Indeed, if evil is in fact “born out of welfare dependency”, then we have to ask why there is so little of it about? Why is Philpott such a rarity? So exceptional was his case that he had already featured on the Jeremy Kyle show and a documentary on ‘scroungers’ presented by Anne Widdecombe.
Class war
The Philpott case is a useful tool in the class-war offensive designed to keep the working class atomised and unable to act collectively. That it is an illogical example that has been utilised as a propaganda battering ram is, up to a point, irrelevant. Osborne and the Daily Mail can get away with pushing this complete bullshit, because at the end of the day the reactionaries can shout louder than we can.
Yes, occasionally the likes of Owen Jones are called upon to put a different view - see, for example his appearance on the BBC news channel, where he points out that benefits are largely a subsidy to landlords and capitalists paying low wages (www.bbc.co.uk/news/uk-22034539), but this is a drop in the ocean compared to the constant anti-welfare propaganda which saturates the media. It is our weakness that allows them to get away with such poisonous fairy-tales. There is no leftwing mass media - and that, of course, is related to the fact that there is no serious attempt to combine our forces in a viable party.

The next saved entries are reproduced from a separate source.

Relaxed structures: SrIrZnSn

In SrIrZnSn, one Sn atom in 8 was replaced by In, Sb or Pb. All runs used one cell of 32 atoms, in which the atoms and the lattice relaxed.

SrIrZnSn (R3m), relaxed in PBEsol:
{"group": "R3m", "cell": {"a": 4.416, "c": 16.714}, "sites": [["Ir", "3a", 0, 0, 0.1932], ["Sn", "3a", 0, 0, 0.8034], ["Sr", "3a", 0, 0, 0], ["Zn", "3a", 0, 0, 0.5448]]}

SrIrZnSn (R3m), relaxed in r2SCAN+rVV10:
{"group": "R3m", "cell": {"a": 4.424, "c": 16.841}, "sites": [["Ir", "3a", 0, 0, 0.1933], ["Sn", "3a", 0, 0, 0.8041], ["Sr", "3a", 0, 0, 0.0002], ["Zn", "3a", 0, 0, 0.5437]]}

SrIrZnSn (R3m), relaxed in HSE03:
{"group": "R3m", "cell": {"a": 4.462, "c": 16.955}, "sites": [["Ir", "3a", 0, 0, 0.1921], ["Sn", "3a", 0, 0, 0.8054], ["Sr", "3a", 0, 0, 0.0012], ["Zn", "3a", 0, 0, 0.5426]]}

SrIrZnSn (R3m), relaxed in HSE06:
{"group": "R3m", "cell": {"a": 4.459, "c": 16.947}, "sites": [["Ir", "3a", 0, 0, 0.1922], ["Sn", "3a", 0, 0, 0.8057], ["Sr", "3a", 0, 0, 0.0013], ["Zn", "3a", 0, 0, 0.5423]]}

In substituting for Sn in SrIrZnSn (R3m), 1 in 8, relaxed in r2SCAN:
{"group": "R3m", "cell": {"a": 8.864, "c": 34.073}, "sites": [["In", "3a", 0, 0, 0.9018], ["Ir", "3a", 0, 0, 0.0966], ["Ir", "3a", 0, 0, 0.5958], ["Ir", "9b", 0, 0.5, 0.0965], ["Ir", "9b", 0.1685, 0.337, 0.931], ["Sn", "3a", 0, 0, 0.4021], ["Sn", "9b", 0.0004, 0.5002, 0.4023], ["Sn", "9b", 0.1669, 0.3338, 0.2352], ["Sr", "3a", 0, 0, 0.4998], ["Sr", "3a", 0, 0, 0.9998], ["Sr", "9b", 0.167, 0.3341, 0.3333], ["Sr", "9b", 0.1676, 0.3352, 0.8334], ["Zn", "3a", 0, 0, 0.2728], ["Zn", "3a", 0, 0, 0.7726], ["Zn", "9b", 0.1667, 0.3334, 0.105], ["Zn", "9b", 0.1677, 0.3354, 0.6047]]}

In substituting for Sn in SrIrZnSn (R3m), 1 in 8, relaxed in PBEsol:
{"group": "R3m", "cell": {"a": 8.817, "c": 33.535}, "sites": [["In", "3a", 0, 0, 0.9012], ["Ir", "3a", 0, 0, 0.0967], ["Ir", "3a", 0, 0, 0.5959], ["Ir", "9b", 0, 0.5, 0.0966], ["Ir", "9b", 0.1684, 0.3369, 0.931], ["Sn", "3a", 0, 0, 0.4014], ["Sn", "9b", 0.0003, 0.5001, 0.4017], ["Sn", "9b", 0.1668, 0.3335, 0.2345], ["Sr", "3a", 0, 0, 0.4997], ["Sr", "3a", 0, 0, 0.9997], ["Sr", "9b", 0.1673, 0.3345, 0.3332], ["Sr", "9b", 0.1676, 0.3351, 0.8333], ["Zn", "3a", 0, 0, 0.2737], ["Zn", "3a", 0, 0, 0.7732], ["Zn", "9b", 0.1668, 0.3335, 0.1058], ["Zn", "9b", 0.1677, 0.3353, 0.6053]]}

In substituting for Sn in SrIrZnSn (R3m), 1 in 8, relaxed in r2SCAN+rVV10:
{"group": "R3m", "cell": {"a": 8.831, "c": 33.798}, "sites": [["In", "3a", 0, 0, 0.9015], ["Ir", "3a", 0, 0, 0.0968], ["Ir", "3a", 0, 0, 0.596], ["Ir", "9b", 0, 0.5, 0.0967], ["Ir", "9b", 0.1684, 0.3369, 0.931], ["Sn", "3a", 0, 0, 0.4018], ["Sn", "9b", 0.0004, 0.5002, 0.402], ["Sn", "9b", 0.1669, 0.3338, 0.2349], ["Sr", "3a", 0, 0, 0.4998], ["Sr", "3a", 0, 0, 0.9998], ["Sr", "9b", 0.1671, 0.3343, 0.3333], ["Sr", "9b", 0.1676, 0.3352, 0.8334], ["Zn", "3a", 0, 0, 0.273], ["Zn", "3a", 0, 0, 0.7728], ["Zn", "9b", 0.1667, 0.3335, 0.1052], ["Zn", "9b", 0.1677, 0.3354, 0.6048]]}

In substituting for Sn in SrIrZnSn (R3m), 1 in 8, relaxed in HSE03:
{"group": "R3m", "cell": {"a": 8.907, "c": 34.039}, "sites": [["In", "3a", 0, 0, 0.0979], ["Ir", "3a", 0, 0, 0.4046], ["Ir", "3a", 0, 0, 0.9038], ["Ir", "9b", 0.0041, 0.5021, 0.4028], ["Ir", "9b", 0.1667, 0.3334, 0.2373], ["Sn", "3a", 0, 0, 0.5976], ["Sn", "9b", 0.0007, 0.5003, 0.0978], ["Sn", "9b", 0.1669, 0.3338, 0.9307], ["Sr", "3a", 0, 0, 0.4999], ["Sr", "3a", 0, 0, 0.9996], ["Sr", "9b", 0.0008, 0.5004, 0.9995], ["Sr", "9b", 0.0026, 0.5013, 0.4996], ["Zn", "3a", 0, 0, 0.2278], ["Zn", "3a", 0, 0, 0.7274], ["Zn", "9b", 0.0002, 0.5001, 0.2287], ["Zn", "9b", 0.0019, 0.5009, 0.7289]]}

In substituting for Sn in SrIrZnSn (R3m), 1 in 8, relaxed in HSE06:
{"group": "R3m", "cell": {"a": 8.902, "c": 34.024}, "sites": [["In", "3a", 0, 0, 0.0977], ["Ir", "3a", 0, 0, 0.4046], ["Ir", "3a", 0, 0, 0.9038], ["Ir", "9b", 0.0041, 0.502, 0.4028], ["Ir", "9b", 0.1667, 0.3334, 0.2373], ["Sn", "3a", 0, 0, 0.5974], ["Sn", "9b", 0.0007, 0.5004, 0.0977], ["Sn", "9b", 0.1669, 0.3338, 0.9306], ["Sr", "3a", 0, 0, 0.4998], ["Sr", "3a", 0, 0, 0.9996], ["Sr", "9b", 0.0007, 0.5004, 0.9994], ["Sr", "9b", 0.0027, 0.5013, 0.4996], ["Zn", "3a", 0, 0, 0.228], ["Zn", "3a", 0, 0, 0.7277], ["Zn", "9b", 0.0002, 0.5001, 0.2289], ["Zn", "9b", 0.0018, 0.5009, 0.729]]}

Sb substituting for Sn in SrIrZnSn (R3m), 1 in 8, relaxed in r2SCAN:
{"group": "R3m", "cell": {"a": 8.891, "c": 33.853}, "sites": [["Ir", "3a", 0, 0, 0.0964], ["Ir", "3a", 0, 0, 0.597], ["Ir", "9b", 0.0036, 0.5018, 0.5956], ["Ir", "9b", 0.1668, 0.3335, 0.4299], ["Sb", "3a", 0, 0, 0.9019], ["Sn", "3a", 0, 0, 0.4027], ["Sn", "9b", 0.0017, 0.5008, 0.903], ["Sn", "9b", 0.167, 0.334, 0.7356], ["Sr", "3a", 0, 0, 0.5004], ["Sr", "3a", 0, 0, 0.9998], ["Sr", "9b", 0.0011, 0.5006, 0.0006], ["Sr", "9b", 0.0012, 0.5006, 0.4999], ["Zn", "3a", 0, 0, 0.2718], ["Zn", "3a", 0, 0, 0.7709], ["Zn", "9b", 0.0025, 0.5013, 0.2721], ["Zn", "9b", 0.1667, 0.3333, 0.105]]}

Sb substituting for Sn in SrIrZnSn (R3m), 1 in 8, relaxed in PBEsol:
{"group": "R3m", "cell": {"a": 8.841, "c": 33.337}, "sites": [["Ir", "3a", 0, 0, 0.0965], ["Ir", "3a", 0, 0, 0.5969], ["Ir", "9b", 0.0035, 0.5018, 0.5957], ["Ir", "9b", 0.1668, 0.3335, 0.43], ["Sb", "3a", 0, 0, 0.9013], ["Sn", "3a", 0, 0, 0.402], ["Sn", "9b", 0.0015, 0.5008, 0.9023], ["Sn", "9b", 0.1671, 0.3341, 0.7349], ["Sr", "3a", 0, 0, 0.5003], ["Sr", "3a", 0, 0, 0.9997], ["Sr", "9b", 0.0014, 0.5007, 0.0005], ["Sr", "9b", 0.0015, 0.5008, 0.4998], ["Zn", "3a", 0, 0, 0.2724], ["Zn", "3a", 0, 0, 0.7715], ["Zn", "9b", 0.0024, 0.5012, 0.2729], ["Zn", "9b", 0.1667, 0.3333, 0.1057]]}

Sb substituting for Sn in SrIrZnSn (R3m), 1 in 8, relaxed in r2SCAN+rVV10:
{"group": "R3m", "cell": {"a": 8.856, "c": 33.589}, "sites": [["Ir", "3a", 0, 0, 0.0965], ["Ir", "3a", 0, 0, 0.5971], ["Ir", "9b", 0.0035, 0.5017, 0.5957], ["Ir", "9b", 0.1668, 0.3335, 0.4301], ["Sb", "3a", 0, 0, 0.9016], ["Sn", "3a", 0, 0, 0.4023], ["Sn", "9b", 0.0016, 0.5008, 0.9026], ["Sn", "9b", 0.167, 0.334, 0.7353], ["Sr", "3a", 0, 0, 0.5004], ["Sr", "3a", 0, 0, 0.9998], ["Sr", "9b", 0.0012, 0.5006, 0.0006], ["Sr", "9b", 0.0013, 0.5006, 0.4999], ["Zn", "3a", 0, 0, 0.272], ["Zn", "3a", 0, 0, 0.771], ["Zn", "9b", 0, 0.5, 0.7718], ["Zn", "9b", 0.0025, 0.5012, 0.2723]]}

Sb substituting for Sn in SrIrZnSn (R3m), 1 in 8, relaxed in HSE03:
{"group": "R3m", "cell": {"a": 8.935, "c": 33.8}, "sites": [["Ir", "3a", 0, 0, 0.4036], ["Ir", "3a", 0, 0, 0.9041], ["Ir", "9b", 0.0002, 0.5001, 0.9039], ["Ir", "9b", 0.1686, 0.3372, 0.7382], ["Sb", "3a", 0, 0, 0.0976], ["Sn", "3a", 0, 0, 0.5969], ["Sn", "9b", 0.0009, 0.5004, 0.5973], ["Sn", "9b", 0.1676, 0.3351, 0.4299], ["Sr", "3a", 0, 0, 0.4991], ["Sr", "3a", 0, 0, 0.9998], ["Sr", "9b", 0.1672, 0.3343, 0.3322], ["Sr", "9b", 0.1675, 0.3351, 0.8329], ["Zn", "3a", 0, 0, 0.2297], ["Zn", "3a", 0, 0, 0.7287], ["Zn", "9b", 0, 0.5, 0.2288], ["Zn", "9b", 0.1679, 0.3357, 0.0617]]}

Sb substituting for Sn in SrIrZnSn (R3m), 1 in 8, relaxed in HSE06:
{"group": "R3m", "cell": {"a": 8.93, "c": 33.784}, "sites": [["Ir", "3a", 0, 0, 0.0959], ["Ir", "3a", 0, 0, 0.5965], ["Ir", "9b", 0.0039, 0.502, 0.5951], ["Ir", "9b", 0.1668, 0.3336, 0.4295], ["Sb", "3a", 0, 0, 0.9025], ["Sn", "3a", 0, 0, 0.4032], ["Sn", "9b", 0.0019, 0.5009, 0.9035], ["Sn", "9b", 0.1671, 0.3342, 0.7361], ["Sr", "3a", 0, 0, 0.0003], ["Sr", "3a", 0, 0, 0.501], ["Sr", "9b", 0.0009, 0.5005, 0.0012], ["Sr", "9b", 0.0017, 0.5009, 0.5004], ["Zn", "3a", 0, 0, 0.2712], ["Zn", "3a", 0, 0, 0.7701], ["Zn", "9b", 0.0024, 0.5012, 0.2714], ["Zn", "9b", 0.1667, 0.3334, 0.1044]]}

Pb substituting for Sn in SrIrZnSn (R3m), 1 in 8, relaxed in r2SCAN:
{"group": "R3m", "cell": {"a": 8.891, "c": 33.945}, "sites": [["Ir", "3a", 0, 0, 0.0966], ["Ir", "3a", 0, 0, 0.5965], ["Ir", "9b", 0.1668, 0.3336, 0.43], ["Ir", "9b", 0.1683, 0.3367, 0.9307], ["Pb", "3a", 0, 0, 0.8984], ["Sn", "3a", 0, 0, 0.4025], ["Sn", "9b", 0, 0.5, 0.4023], ["Sn", "9b", 0.1668, 0.3336, 0.2361], ["Sr", "3a", 0, 0, 0.5002], ["Sr", "3a", 0, 0, 0.999], ["Sr", "9b", 0.0004, 0.5002, 0.0004], ["Sr", "9b", 0.1695, 0.339, 0.833], ["Zn", "3a", 0, 0, 0.2726], ["Zn", "3a", 0, 0, 0.7722], ["Zn", "9b", 0.1668, 0.3336, 0.1046], ["Zn", "9b", 0.1668, 0.3336, 0.6054]]}

Pb substituting for Sn in SrIrZnSn (R3m), 1 in 8, relaxed in PBEsol:
{"group": "R3m", "cell": {"a": 8.842, "c": 33.424}, "sites": [["Ir", "3a", 0, 0, 0.4035], ["Ir", "3a", 0, 0, 0.9034], ["Ir", "9b", 0.0003, 0.5001, 0.9033], ["Ir", "9b", 0.0032, 0.5016, 0.4026], ["Pb", "3a", 0, 0, 0.1023], ["Sn", "3a", 0, 0, 0.5982], ["Sn", "9b", 0.0003, 0.5001, 0.0979], ["Sn", "9b", 0.1668, 0.3335, 0.9317], ["Sr", "3a", 0, 0, 0.001], ["Sr", "3a", 0, 0, 0.4999], ["Sr", "9b", 0.0063, 0.5032, 0.5004], ["Sr", "9b", 0.1668, 0.3336, 0.333], ["Zn", "3a", 0, 0, 0.2268], ["Zn", "3a", 0, 0, 0.7266], ["Zn", "9b", 0.0003, 0.5002, 0.2281], ["Zn", "9b", 0.0004, 0.5002, 0.7272]]}

Pb substituting for Sn in SrIrZnSn (R3m), 1 in 8, relaxed in r2SCAN+rVV10:
{"group": "R3m", "cell": {"a": 8.857, "c": 33.676}, "sites": [["Ir", "3a", 0, 0, 0.0967], ["Ir", "3a", 0, 0, 0.5966], ["Ir", "9b", 0.1668, 0.3336, 0.4301], ["Ir", "9b", 0.1683, 0.3365, 0.9308], ["Pb", "3a", 0, 0, 0.8981], ["Sn", "3a", 0, 0, 0.4022], ["Sn", "9b", 0.0001, 0.5, 0.402], ["Sn", "9b", 0.1668, 0.3336, 0.2358], ["Sr", "3a", 0, 0, 0.5002], ["Sr", "3a", 0, 0, 0.999], ["Sr", "9b", 0.0003, 0.5001, 0.0004], ["Sr", "9b", 0.1695, 0.3391, 0.833], ["Zn", "3a", 0, 0, 0.2728], ["Zn", "3a", 0, 0, 0.7725], ["Zn", "9b", 0.1668, 0.3336, 0.1048], ["Zn", "9b", 0.1668, 0.3336, 0.6056]]}

Pb substituting for Sn in SrIrZnSn (R3m), 1 in 8, relaxed in HSE03:
{"group": "R3m", "cell": {"a": 8.934, "c": 33.902}, "sites": [["Ir", "3a", 0, 0, 0.0961], ["Ir", "3a", 0, 0, 0.596], ["Ir", "9b", 0.1668, 0.3335, 0.4295], ["Ir", "9b", 0.1684, 0.3369, 0.9302], ["Pb", "3a", 0, 0, 0.8989], ["Sn", "3a", 0, 0, 0.4029], ["Sn", "9b", 0.0001, 0.5, 0.4027], ["Sn", "9b", 0.1669, 0.3337, 0.2365], ["Sr", "3a", 0, 0, 0.5007], ["Sr", "3a", 0, 0, 0.9996], ["Sr", "9b", 0.0005, 0.5003, 0.0009], ["Sr", "9b", 0.1697, 0.3394, 0.8334], ["Zn", "3a", 0, 0, 0.2722], ["Zn", "3a", 0, 0, 0.7719], ["Zn", "9b", 0.1668, 0.3336, 0.1042], ["Zn", "9b", 0.1669, 0.3337, 0.6051]]}

Pb substituting for Sn in SrIrZnSn (R3m), 1 in 8, relaxed in HSE06:
{"group": "R3m", "cell": {"a": 8.929, "c": 33.887}, "sites": [["Ir", "3a", 0, 0, 0.0961], ["Ir", "3a", 0, 0, 0.596], ["Ir", "9b", 0.1668, 0.3336, 0.4295], ["Ir", "9b", 0.1684, 0.3368, 0.9302], ["Pb", "3a", 0, 0, 0.899], ["Sn", "3a", 0, 0, 0.403], ["Sn", "9b", 0, 0.5, 0.4028], ["Sn", "9b", 0.1669, 0.3337, 0.2366], ["Sr", "3a", 0, 0, 0.5007], ["Sr", "3a", 0, 0, 0.9996], ["Sr", "9b", 0.0005, 0.5003, 0.001], ["Sr", "9b", 0.1697, 0.3394, 0.8335], ["Zn", "3a", 0, 0, 0.272], ["Zn", "3a", 0, 0, 0.7717], ["Zn", "9b", 0.1668, 0.3336, 0.1041], ["Zn", "9b", 0.1669, 0.3337, 0.6049]]}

Labour, despite denouncing the obscene manner in which the right has used this particular case to attack the welfare system, nevertheless plays along with the game when it comes to stigmatising ‘scroungers’ and cutting the welfare state. Osborne uses the Philpott case as a launch pad for a “debate that needs to be had” on the continued existence of the welfare system in its current form, but his Labour counterparts seem prepared to accept this premise. Shadow chancellor Ed Balls finds Osborne’s behaviour “cynical” and “desperate”, but accepts that we still need a “proper debate about welfare reform”. Stephen Timms, Labour’s spokesperson for work and pensions, finds Osborne’s insinuations distasteful, but only insofar as it is “wrong to link these acts with the debate [that word again] about welfare”.
That “debate” is, of course, utterly one-sided. The ‘solution’ to the benefits ‘problem’ is predetermined: those on welfare must be attacked.